Generally, law enforcement officers do not make arrests, legal or illegal, in order to obtain photographs they can use to seek identifications from the victims of crimes. They have other much more important motives *183for those arrests—to get suspects off the street, to search them for physical evidence, and to interrogate them. The taking of photographs and fingerprints is merely an incidental event accompanying the arrest. And, indeed there is no need to arrest a suspect in order to take a photograph of him or her. Officers can surreptitiously photograph people on the street without arresting or detaining them in any way. So, it could be said the arrest is only incidental to the photograph just as the photograph is only an incident of the arrest. In that sense, the rationale for admitting photographs taken during illegal arrests partakes of the “inevitable discovery” as well as the “attenuation” limitations on the fruit of the poisonous tree doctrine.
This is not to say every photograph taken while a defendant is held under an illegal arrest can be used in seeking identifications in other cases. Professor LaFave cautions “[ejven if it is thought that the fears expressed by the Mclnnis dissenters are overstated, and that consequently it is not necessary to bar all use of photographs taken incident to illegal arrests, courts should nonetheless be vigilant in determining in particular cases whether the photograph was come by as a consequence of an arrest made for the purpose of adding defendant’s picture to the police mug books.” (5 LaFave, Search and Seizure, supra, § 11.4(g), p. 322, italics added.) LaFave’s admonition makes sense. If the courts were to sanction the practice of making illegal arrests for the specific purpose of collecting photographs to be used in future or ongoing investigations we would encourage an increase, perhaps dramatic, in the frequency of unconstitutional conduct on the part of law enforcement. In those instances, the taking of the photographs supplies an important motive, perhaps the prime motive, for the illegal arrests. Accordingly, to protect constitutional rights, the underlying purpose of the exclusionary rule would dictate the courts bar the photographs and resulting identifications.3
The instant case does not raise this concern, however. Here the taking of appellant’s photograph was a reasonable police procedure for which we can find no evidence whatsoever of exploitation. The officers did not arrest *184appellant “for the purpose of adding defendant’s picture to the police mug books.” Rather they arrested him because they believed, albeit on questionable evidence, that he might have robbed Mr. Tony. They merely used the occasion of appellant’s arrest for that crime to take a photograph they would have been entitled to take on the street or elsewhere without an arrest. And furthermore they used the photograph initially to seek an identification from Mr. Tony, the victim in the crime for which they had arrested appellant, not merely to add it to a “mug book.” Only after Mr. Tony told them appellant was not the one who robbed him did the officers use the same photograph to seek and obtain identifications in other crimes.

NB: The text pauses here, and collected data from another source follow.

Predictions of a model fitted to DFT for materials that may not exist (not first-principles results).

Q: What does ML-r²SCAN give for BiNi2Mg8 (C2/m, #12)?
A: The interband imaginary permittivity ε″ at 3 eV is 11.4.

Output of a DFT surrogate for known or invented materials (not simulated directly)

Compound, Symmetry, System, Theory, Remark, Result
Li₄ZrO₃(O₂), P31m, -, ML-r²SCAN+rVV10, -, bulk modulus 90 GPa
amorphous GeSbSe (atomic ratio Ge:Sb:Se = 24:64:12), -, -, ML-r²SCAN+rVV10, a learned potential made the glass, density 5.8 g/cm³
"Sc–a-Al₂O₃ interface, interfacial oxygen 7 nm⁻²", -, -, ML-r²SCAN, a learned potential made the glass; this method failed a lab check, effective work function 3.2 eV
amorphous FeHfB (atomic ratio Fe:Hf:B = 62:21:17), -, -, ML-r²SCAN, a learned potential made the glass; the modulus is about 15% above a fully relaxed glass's, Young's modulus 145 GPa
chalcopyrite copper aluminum ditelluride (110) surface, -, from the bulk band edges, ML-r²SCAN, -, ionization potential 5.0 eV
Zr₂N₂O, P-3m1, -, ML-r²SCAN, -, mean electron effective mass 0.6 electron masses
amorphous SbTeSe (atomic ratio Sb:Te:Se = 23:34:43), -, -, an ML model of a learned potential, -, density 5.4 g/cm³
B₈Sb₇Sc₂₄ (0001) surface, P3m1, -, ML-RPBE, -, adsorption energy of C by RPBE 1.6 eV
Bi₁₆Pt₇Rh, P6/mmm, -, ML-r²SCAN+rVV10, -, bulk modulus 91 GPa
Pb₄BiO₇, P2₁, -, ML-r²SCAN, -, mean electron effective mass 1.6 electron masses
Fm-3m CaF2(110) on I4/mmm Ba4As2O(001), -, -, ML-r²SCAN+rVV10 with HSE06 band edges, -, valence offset (film less substrate) -6.3 eV
Bi₄NbO₈Cl, Pbcn, -, ML-r²SCAN, -, formation energy -1.8 eV per atom
Zr₂Cu/InAlAs₂(001), -, -, ML-r²SCAN, -, interface energy -0.6 J/m²
CsCl-type NdZn(111)/monoclinic Li₃TaO₄(010), -, -, ML-r²SCAN+rVV10 with HSE06 band edges, this method failed a lab check; 4f levels left out, electron barrier 1.0 eV
amorphous FeWB (atomic ratio Fe:W:B = 53:17:30), -, -, ML-r²SCAN, a learned potential made the glass, formation energy 0.1 eV/atom
Al₃In₃SnGe₂O₁₅, Pbam, -, ML-HSE06, -, estimated band gap 3.8 eV
Rb₁₆InCo₇O₂₄, Cmce, -, ML-r²SCAN, -, shear modulus 17 GPa
V₃S, I-42m, -, ML-r²SCAN, -, bulk modulus 208 GPa
"amorphous Ta–Si–Zn–O (25.2 at.% Ta, 3 at.% Si, 1.5 at.% Zn and 70.4 at.% O)", -, -, ML-r²SCAN+rVV10, a learned potential made the glass, density 6.9 g/cm³
In0.3125Ga0.6875As0.25Sb0.75/In0.8125Ga0.1875As on InP(001), -, -, ML-HSE06 with spin–orbit coupling, this method failed a lab check, electron barrier from the first layer into the second -0.6 eV
Mg₂Au₅GeB₂, P4/mbm, -, ML-r²SCAN, -, plasma frequency 5.1 eV
Ca₂N/BiOCl monolayer junction, -, -, ML-r²SCAN+rVV10 with HSE06 band edges, this method failed a lab check, electron barrier -0.4 eV
orthorhombic PtGe₂(101) deposited on cubic CaS(100), -, -, ML-r²SCAN+rVV10, this method failed a lab check, work of separation 0.7 J/m²
LaBi₃Se₆, P2₁/m, "Hᵢ defect, at the defect's most favorable μ limit", ML-r²SCAN+rVV10 with HSE06 band edges, further charges may be stable, formation energy with Fermi level in mid gap 1.3 eV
ML estimates (not calculations):

Within ML-r²SCAN+rVV10, the interface between Cd(0001) and Ta-ended Ta$_2$AlC(0001) (211 MAX type) (remark: this method failed a lab check) is found to have a separation work of 2.92 J/m2.
a-Ga$_{66}$Ge$_6$Te$_{28}$ was studied in ML-r²SCAN+rVV10 (remark: a learned potential made the glass), where its E$_{form}$ equals -0.06 eV atom⁻¹.
Within ML-r²SCAN+rVV10, Ir6H8BKN4 (P21/c) (remark: without LO-TO splitting) is found to have a highest phonon wavenumber at q = 0 (without LO–TO splitting) of 2853 cm^-1.
LiSbTeO$_6$ (P$\bar{3}$1c, no. 163) was studied in an ML model of an optimally tuned hybrid with spin-orbit coupling, where its estimated band-gap energy equals 5.52 eV.
N on As's site in Sr3As4 (Fdd2) was studied in ML-HSE06 (remark: further charges may be stable), where its acceptor ionization energy (0/1-) equals 1.21 eV.
Sr3SbBO3 (P63/mmc) was studied in ML-GW (G0W0@r²SCAN), where its estimated band-gap energy equals 3.74 eV.
A neutral As vacancy in SiAs2 (Pbam) (As-rich) was studied in ML-r²SCAN+rVV10, where its ΔE$_f$ equals 2.37 eV.
Ca$_3$Mg$_9$Ga$_4$P$_{12}$ (Pnma, no. 62) was studied in ML-r²SCAN (remark: without LO-TO splitting), where its highest phonon wavenumber at q = 0 (without LO–TO splitting) equals 402 cm^-1.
At the ML-r2SCAN+rVV10 level, O4TeTi in P21/c shows a net magnetic moment μ of 0.00 μB per atom.
According to ML-DFT (r2SCAN), CoNiPd14 in P4/nmm has a net magnetic moment μ of 0.50 μB per atom.
At the ML-DFT (r2SCAN) level, Au4CoCr3 in I4/mmm shows a net magnetic moment μ of 0.00 μB per atom.
At the ML-r2SCAN+D4 level, Hf2Nb4PPt2S10 in Cmmm shows a net magnetic moment μ of 0.00 μB per atom.
According to ML-DFT (r2SCAN), B3LiN6Na2Y2 in Pn-3m has a net magnetic moment μ of 0.00 μB per atom.
At the ML-r2SCAN+U+rVV10 level, GeO3Zr in P-42m shows a net magnetic moment μ of 0.00 μB per atom.
At the ML-r2SCAN+rVV10 level, Al8CaS7Se3 in R3m shows a net magnetic moment μ of 0.00 μB per atom.
At the ML-DFT (r2SCAN) level, CuMnS4Sn in Imma shows a net magnetic moment μ of 0.54 μB per atom.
ML estimates (not calculations):

[ML-r2SCAN+rVV10] Lu2CdTe4 (Pnma), (201) surface: surface energy = 0.60 J/m²
[ML-PBEsol + SOC] LaScSn (#139): resistivity at 300 K = 91 μΩ cm
[ML-DFT-HSE06] GaSb (gallium antimonide) (#216), carbon-for-antimony substitution (remark: further charges may be stable): transition level above valence band (0/-1) = 0.02 eV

It would be unnecessary and indeed absurd to rule inadmissible all identifications victims might make in criminal investigations merely because the officers chose to use a defendant’s photograph which happened to have' been taken while appellant was held illegally for a different crime. Only when law enforcement makes illegal arrests for the sole or primary purpose of obtaining photographs they can use in ongoing or future investigations is there a constitutional justification to bar use of those photographs in identifying the perpetrators of crimes. As explained above, the photographs here were an event occurring during the arrest not the motive for the arrest. Thus, the officers properly used them in photo arrays shown to the victims of appellant’s crimes.
II. Assuming the Photographs and Photo Identifications Were Fruit of the Poisonous Tree, the Victims’ In-court Identifications Were Not Tainted by That Illegality.
We also observe an alternate rationale exists for upholding the judgment in this case. Even where courts have found it unlawful to use a particular photo to identify the defendant they do not always conclude the photo identification tainted the victim’s in-court identification of the defendant. For instance, in United States v. Slater (10th Cir. 1982) 692 F.2d 107 officers assembled an array of photos and showed it to witnesses. The array included a photograph of defendant taken after he had been arrested illegally. The witnesses identified his photo as the perpetrator and he was prosecuted. At trial and on appeal he argued the photograph of him used in an array was inadmissible because it was taken after an illegal arrest.
The 10th Circuit held any error in admitting the photograph and ensuing photo identifications was harmless because the witnesses also identified the defendant in person during the trial. The court reasoned the witnesses “had each actually seen the crime committed at close hand, . . . there was no identification of another person or failure to identify the defendant, and the *185person who committed the crime made no attempt to conceal his face . . . [therefore] the in-court identifications of [the defendant] were independently valid and that if there was any error in the failure to suppress the photographic array it was harmless.” (692 F.2d at p. 108.)
At the preliminary hearing in the present case four victims testified and positively identified appellant as the perpetrator. Each victim actually saw the crime committed at close hand, they did not fail to identify the defendant, and the perpetrator made no attempt to conceal his identity. Consequently, the victims’ in-court identifications of appellant as the perpetrator would render harmless any error in refusing to suppress the photographic identifications. Futhermore, since appellant pled nolo contendere he is foreclosed from speculating what might have happened had the case gone to trial. He has surrendered any opportunity to argue the victims somehow would have been unable to identify him independent of the photographic evidence had there been such a trial even though they demonstrated an ability to do so during the preliminary hearing.
For both reasons expressed in this opinion, we find the trial court did not err in denying appellant’s motion to suppress under Penal Code section 1538.5.
Disposition
The judgment is affirmed.
Lillie, P. J., and Neal, J., concurred.
Appellant’s petition for review by the Supreme Court was denied August 26, 1998.